An OpenCL software compilation framework targeting an SoC-FPGA VLIW chip multiprocessor

Modern systems-on-chip augment their baseline CPU with coprocessors and accelerators to increase overall computational capability and power efficiency, and thus have evolved into heterogeneous multi-core systems. Several languages have been developed to enable this paradigm shift, including CUDA and OpenCL. This paper discusses a unified compilation environment to enable heterogeneous system design through the use of OpenCL and a highly configurable VLIW Chip Multiprocessor architecture known as the LE1. An LLVM compilation framework was researched and a prototype developed to enable the execution of OpenCL applications on a number of hardware configurations of the LE1 CMP. The presented OpenCL framework fully automates the compilation flow and supports work-item coalescing which better maps onto the ILP processor cores of the LE1 architecture.
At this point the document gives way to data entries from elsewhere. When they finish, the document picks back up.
{"compound": "beryllium nitride", "space_group": "Cmc2_1", "measured": "Be3N2 (cubic, Ia-3): density 2.71 g/cm³", "method": "r2SCAN meta-GGA", "theoretical density [g/cm3]": 1.75, "E_compound − E_competing phases [meV/atom]": 219, "E_coh [eV/atom]": 5.19}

When GaAl2AsSe3 (space group Cm) (gap: HSE06, wavelength: 589, thickness: 500) is calculated with r2SCAN with spin-orbit coupling, by independent particles and with the shift to HSE06's gap (remark: rough), the absorption coefficient at 589 nm with SOC is 0.52 per μm.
formula	symmetry	case	theory	remark	result
PtMg2	P6222	-2% biaxial strain in the (10-10) plane	PET-OMat-S (machine-learned potential)	-	strain energy 7.460 meV per atom; half-trace of the in-plane stress tensor (compression negative) -3.201 GPa
ordered Sc0.6In0.4N	I4/mmm	-3% biaxial strain in the (001) plane	PET-OMat-S (machine-learned potential)	-	strain energy 25.46 meV per atom; half-trace of the in-plane stress tensor (compression negative) -12.03 GPa
AsNbO4	Pmn21	+2.4% uniaxial strain along [001]	MACE-MPA-0+D3(BJ) (machine-learned potential)	-	strain energy 0.612 meV per atom; stress along the uniaxial loading direction (positive for tension) 0.488 GPa
YGdBr6	-	2D sheet, -1% biaxial strain in its plane	MACE-MPA-0+D3(BJ) (machine-learned potential)	-	strain energy 0.612 meV per atom; average in-plane stress (tensile positive) -0.176 N/m
WTiO5	Pmn21	-0.5% biaxial strain in the (001) plane	PBE	-	strain energy 0.453 meV per atom; half-trace of the in-plane stress tensor (compression negative) -1.114 GPa
In4GaP3As2	R3m	-1.2% biaxial strain in the (0001) plane	PBE+D3	-	strain energy 2.965 meV per atom; half-trace of the in-plane stress tensor (compression negative) -1.526 GPa
AgTi2	I4/mmm	-1% biaxial strain in the (001) plane	EAM (force field)	-	strain energy 1.040 meV per atom; half-trace of the in-plane stress tensor (compression negative) -0.968 GPa
AlTa3C2	P63/mmc	+3% uniaxial strain along [0001], other dimensions held	LDA	doubtful	strain energy 13.68 meV per atom
GaIn2ScN4	Cm	-1.5% biaxial strain in the (001) plane	SevenNet-0 (machine-learned potential)	-	strain energy 4.185 meV per atom; half-trace of the in-plane stress tensor (compression negative) -3.126 GPa
AlCsSeTe	Fmmm	+3% uniaxial strain along [010], other dimensions held	optB88-vdW	-	strain energy 2.861 meV per atom; stress along the uniaxial loading direction (positive for tension) 0.851 GPa
InPtLaSi2	Pmm2	+2% uniaxial strain along [100]	LDA	doubtful: it includes the strain energy of another functional's geometry	strain energy 5.513 meV per atom
ordered Sn0.5Si0.5O2	Cmmm	-1.5% biaxial strain in the (100) plane	PBE	-	strain energy 7.235 meV per atom; half-trace of the in-plane stress tensor (compression negative) -7.753 GPa
La3Sc	Imm2	-2.4% uniaxial strain along [010]	MACE-MPA-0 (machine-learned potential)	-	strain energy 3.919 meV per atom; stress along the uniaxial loading direction (positive for tension) -1.560 GPa
ZB gallium(III) arsenide	-	+2% biaxial strain in the (110) plane	MACE-MPA-0 (machine-learned potential)	-	strain energy 7.277 meV per atom; half-trace of the in-plane stress tensor (compression negative) 2.385 GPa
PbSnSe2	R-3m	+3.6% uniaxial strain along [11-20]	r²SCAN+rVV10	-	strain energy 6.533 meV per atom; stress along the uniaxial loading direction (positive for tension) 2.102 GPa
Hg4GeS6	Cc	-1.5% biaxial strain in the (001) plane	PET-OMAD-S+D3(BJ) (machine-learned potential)	-	strain energy 2.500 meV per atom; half-trace of the in-plane stress tensor (compression negative) -1.219 GPa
DFT results

Compound	System	Functional	Remark	Mean QTAIM charge of the cations in cation plane 1 from the surface at the positive end of the polarization [e]	Mean QTAIM charge of the cations in cation plane 2 from the surface at the positive end of the polarization [e]	Mean QTAIM charge of the cations in cation plane 3 from the surface at the positive end of the polarization [e]	Mean QTAIM charge of the cations in cation plane 4 from the surface at the positive end of the polarization [e]	Mean QTAIM charge of the cations in cation plane 5 from the surface at the positive end of the polarization [e]	Mean QTAIM charge of the cations in cation plane 6 from the surface at the positive end of the polarization [e]
freestanding (101)-oriented ZrO<sub>2</sub> thin film 8 cation layers thick, cut from the ferroelectric orthorhombic Pca2_1 phase	P ∥ c, 5 H<sub>2</sub>O(ads) per face, 37 Å² cell	r2SCAN+rVV10	not checked against measurements; it may have no barrier to the lower form; only metastable	2.71	2.68	2.69	2.68	2.69	2.68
Computed values

the gas-phase reaction CH3NC(CH3)NCH2 → CH3NCCH2 + CH2NH / RPBE//PBE0-D3(BJ) (remark: not checked against measurements) / reaction enthalpy at 298 K 90.2 kJ/mol
CoCl2(10-14) with one added CoCl2 unit, reaction Co(py)* + 2 Cl* → CoCl2(py)(g) (py = pyridine) at the added Co atom (originally bonded to 4 Cl), A = 1.49 nm² per surface cell / RPBE//r²SCAN+rVV10 (remark: not checked against measurements; its electronic state is in doubt) / desorption energy of the etch product 0.37 eV
amorphous In-Ga-Zn oxide (In:Ga:Zn = 2:1:1), Zn atom (bonded to 3 O and 1 H; to 5 O without the defect; 1.88 Å from the defect) at an O vacancy holding two H (charge 0; as two H on metals; the missing O was bonded to 2 Ga and 1 Zn; nearest metals Ga at 1.9 Å, Zn at 1.9 Å, Ga at 2.2 Å, Ga at 2.8 Å and In at 3.6 Å) / HSE06 on r²SCAN geometries (remark: such values missed their lab check; a learned potential made the glass; includes a lasting rearrangement of the glass; the sign means little, as η is near 1) / quadrupole coupling C_Q of ⁶⁷Zn -34.1 MHz
Si dangling bond (backed by two N and one O) with added OH near the interface of Si4O5N2 on Si(001), 1.9 Å deep in a-Si4O5N2, measured from interface 1 / DFT (r2SCAN) (remark: one site in one model; the site was built around H, so may be tight; a lower structure may be missing; not checked against measurements) / passivation reaction energy (negative if exothermic) exchanging atoms with O2 molecules and H2 molecules (Fermi level at mid-gap of Si) -4.90 eV / passivation reaction energy (negative if exothermic) from H2O, releasing 1/2 H2 (Fermi level at mid-gap of Si) -2.42 eV
H-covered GaN(0001) surface with (2×2) periodicity and N adatoms, neutral Be atom on Ga's site, lateral cell area of 1.05 nm² / rev-vdW-DF2//r²SCAN+rVV10 (remark: r2SCAN+rVV10 missed its lab check; may include the trapping of the dopant's carrier; the polar slab has an unscreened field) / segregation energy from the fifth atomic layer to the top atomic layer (a covered site) (negative if favourable) 0.20 eV
the reaction CH2CCHC* → CH2CCC* + H* on Sc/Si-terminated ScSi(010) (axes c < a < b) / harmonic transition-state theory on RPBE//rev-vdW-DF2 / log10 of the forward rate constant in s⁻¹ (200 °C) 0.9 / log10 of the forward rate constant in s⁻¹ (300 °C) 3.0 / log10 of the forward rate constant in s⁻¹ (400 °C) 4.5 / log10 of the backward rate constant in s⁻¹ (300 °C, per site at unit coverages) 4.1
uncovered (111) face of aluminum, Al atom (bonded to 3 Cl, and to Al of the surface) of intact adsorbed AlCl3, adsorbed at a surface density of 0.91 × 10¹⁴ per cm² / RPBE ΔSCF on r²SCAN+rVV10 geometries (remark: its lab check passed, but had no case like this) / core-level Al 2p3/2 binding energy (from the Fermi level, calibrated to one measured line) 73.95 eV / core-level Al 2p3/2 binding-energy shift (relative to the substrate's own line) 1.31 eV
slab model of the orthorhombic Pca21 Hf0.5Zr0.5O2 (101) surface (free-standing, 8 cation layers), polar axis c, Hf and Zr in alternate planes, at -1.5% biaxial strain, bare, faces named by its polarization as cut / r²SCAN on r²SCAN+rVV10 geometries (remark: not checked against measurements; the film left that phase as it relaxed, and what it became depends on the search) / excess energy per surface area (mean of both faces, relative to the equally strained crystal) 1.921 J/m² / energy relative to the bulk monoclinic (P21/c) phase without strain 614.6 meV per cation / vacuum level at the polarization's positive face minus that at its negative face 0.19 eV
N on O's site in amorphous InGaZnO4, at an O site originally bonded to Ga at 1.81 Å, Zn at 2.00 Å, In at 2.10 Å / DFT (r2SCAN) (remark: a learned potential made the glass; not checked against measurements, and a related check on crystals missed; one site in one model) / transition level above valence band (+1/-1) 0.66 eV
B3 aluminium arsenide, tin substituting for aluminum (Sn_Al) / HSE06 + a hydrogenic model with r²SCAN's band mass (remark: this method missed its lab check) / transition level above valence band (+1/0) 2.05 eV / transition level below conduction band (+1/0) 0.04 eV
glassy Si4O5N2, reaction Si-N + NH3 → Si-NH2 + H-N of one molecule with one Si-N bond, search over bonds of this kind, lowest result / r²SCAN+rVV10 (remark: this method missed its lab check on reaction energies; a learned potential made the glass) / reaction energy (from the free gas and the empty glass, negative if favourable) -1.88 eV
hexagonal Ti2AlN (space group P6_3/mmc), copper substituting for titanium (Cu_Ti) / optB86b-vdW on r²SCAN geometries (remark: not checked against measurements) / solution energy (against bulk Cu and bulk Ti) 2.96 eV
gaseous Ta(tBu)F4, name: (tert-butyl)tetrafluorotantalum / ωB97M-V without VV10//ωB97X-D3(BJ) (remark: not checked against measurements) / mean static electronic polarizability 13.6 Å³
dried a-SiO2 slab with a free OH coverage of 1.4 nm⁻² and strained Si exposed at the surface, C atom (bonded to H, N and C) of intact adsorbed pyrrole, adsorbed at a surface density of 0.69 × 10¹⁴ per cm² / HSE06 ΔSCF on r²SCAN+rVV10 geometries (remark: its lab check passed, but had no case like this; one small patch, and a learned potential made the glass; the surface is metastable, as it has a lower form; less sure, as electrons probably drifted into a level that the hole pulls down) / core-level C 1s binding energy (from the vacuum level of the adsorbate-free surface, calibrated to one measured line) 292.87 eV
Hf0.5Zr0.5O2 in the tetragonal P42/nmc phase with 6.25% titanium substitution on the cation sublattice, lattice-matched to the polar phase's (111) plane under 0% biaxial strain, own minimum-energy orientation, cation disorder from a single Hf15Zr15Ti2O64 SQS / DFT (PBEsol) (remark: the same calculation in r2SCAN+rVV10 missed its lab check) / energy relative to the polar Pca21 film 36.3 meV per formula unit
clean (0001) facet of Ru, reaction [C2H3O2]* + HfI4 → I* + [C2H3O2]HfI3* at a full inhibitor layer of acetic acid (bound by AcOH → C2H3O2* + ½ H2; 7.6 per nm²), less one molecule per cell,, supercell area 1.57 nm², p_gas = 10 Pa / transition-state theory on optB88-vdW//r²SCAN+rVV10 (remark: not checked against measurements; a higher saddle may lie on the way; from a constrained structure, not a true saddle; the top may be a constrained point on the way into the layer; with estimated vibrations) / log10 of the rate constant of the reaction from the adsorbed state in s⁻¹ (250 °C) 6.6
amorphous ternary oxide containing indium and gallium in a mole ratio of 1 to 2, Ga atom (bonded to 4 O at 1.83 to 1.98 Å), sample 2, generated by quenching, no defect introduced / DFT (r2SCAN) (remark: such values missed their lab check; a learned potential made the glass) / quadrupole coupling C_Q of ⁷¹Ga 28.1 MHz / field-gradient asymmetry η 0.26
product complex of the gas-phase protolysis Rh(C2H4)2(acac) + CH3OH → Rh(C2H4)2(CH3O) + Hacac, singlet; Hacac: acetylacetone (enol), acac: acetylacetonate / ωB97M-V//ωB97X-D3(BJ) (remark: not checked against measurements) / enthalpy at 298 K relative to the separated reactants 58.9 kJ/mol
Mg-doped layered hexagonal ZnO (66.7% of cation sites, layers held flat), wz (0001) in-plane lattice, ε∥ = -1%, 1 SQS, Mg32Zn16O48 / HSE06 on r²SCAN+rVV10 geometries (remark: this method missed its lab check) / calculated band gap (counting any defect levels) 4.5 eV
amorphous indium gallium zinc oxide with an atomic ratio of In:Ga:Zn = 1:1:2, O atom (bonded to 1 In, 1 Ga and 2 Zn; 2.39 Å from the defect) at an O vacancy holding one H (charge -1; as H on metal; the missing O was bonded to 1 In, 1 Ga and 2 Zn; nearest metals In at 1.7 Å, In at 2.1 Å, Zn at 2.2 Å, Ga at 2.7 Å and Zn at 3.2 Å) / LAK on r²SCAN geometries (remark: such values missed their lab check; a learned potential made the glass; metals trap two of the electrons, and in HSE06 such forms are almost never as stable as charge +1; includes a lasting rearrangement of the glass) / quadrupole coupling C_Q of ¹⁷O 3.05 MHz
tetragonal lead(II) titanate, arsenic interstitial defect (As_i) / hybrid DFT (HSE06) (remark: a lower state may be missing; a further charge may be stable; this method missed its lab check) / highest stable charge 5 e / lowest stable charge -1 e
amorphous Al2O3 with 7.2 OH per nm², reaction [C4H7O2]* + Mo(CO)6 → [C4H7O2]Mo(CO)5* + CO at a full inhibitor layer of butanoic acid (bound by nPrCOOH + OH* → C4H7O2* + H2O; 4.5 per nm²), 1.11 nm² cell, gas at 10 Pa / transition-state theory on rev-vdW-DF2//r²SCAN+rVV10 (remark: not checked against measurements; one patch of a glass that a learned potential made; the slab has a lower form; with estimated vibrations) / log10 of the net rate per site in s⁻¹, ignoring competing reactions (150 °C) -16.1 / log10 of the net rate per site in s⁻¹, ignoring competing reactions (250 °C) -13.1 / log10 of the net rate per site in s⁻¹, ignoring competing reactions (350 °C) -11.0
β-Si3N4(0001) (NH2: 6.0 nm⁻², NH: 6.0 nm⁻²), etch step (*N)2(*NH)Si(SH) + H2O(g) → (*N)2(*NH)Si(OH) + H2S(g) (H2O replacing SH), 1.50 nm² slab model / HSE06-D3(BJ)//r²SCAN+rVV10 / lowest unoccupied level of the slab (after the step, with any gaseous product gone, relative to vacuum) -0.69 eV
In adatom on a free-standing 1H-MoTe2 monolayer with a V_Te2 column vacancy (top and bottom Te of the same column missing) / RPBE on r²SCAN+rVV10 geometries (remark: not checked against measurements; the top is a crossing of two electronic states; assumes that the spin changes freely; leaving the opening costs more) / barrier to pass through the sheet from where it lands 1.38 eV / barrier to pass through the sheet from its deepest site 0.98 eV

This paper discusses in detail both the software stack and target hardware architecture and evaluates the scalability of the proposed framework by running 12 industry-standard OpenCL benchmarks drawn from the AMD SDK and the Rodinia suites. The benchmarks are executed on 40 LE1 configurations with 10 implemented on an SoC-FPGA and the remaining on a cycle-accurate simulator. Across 12 OpenCL benchmarks results demonstrate near-linear wall-clock performance improvement of 1.8x (using 2 dual-issue cores), up to 5.2x (using 8 dual-issue cores) and on one case, super-linear improvement of 8.4x (FixOffset kernel, 8 dual-issue cores). The number of OpenCL benchmarks evaluated makes this study one of the most complete in the literature.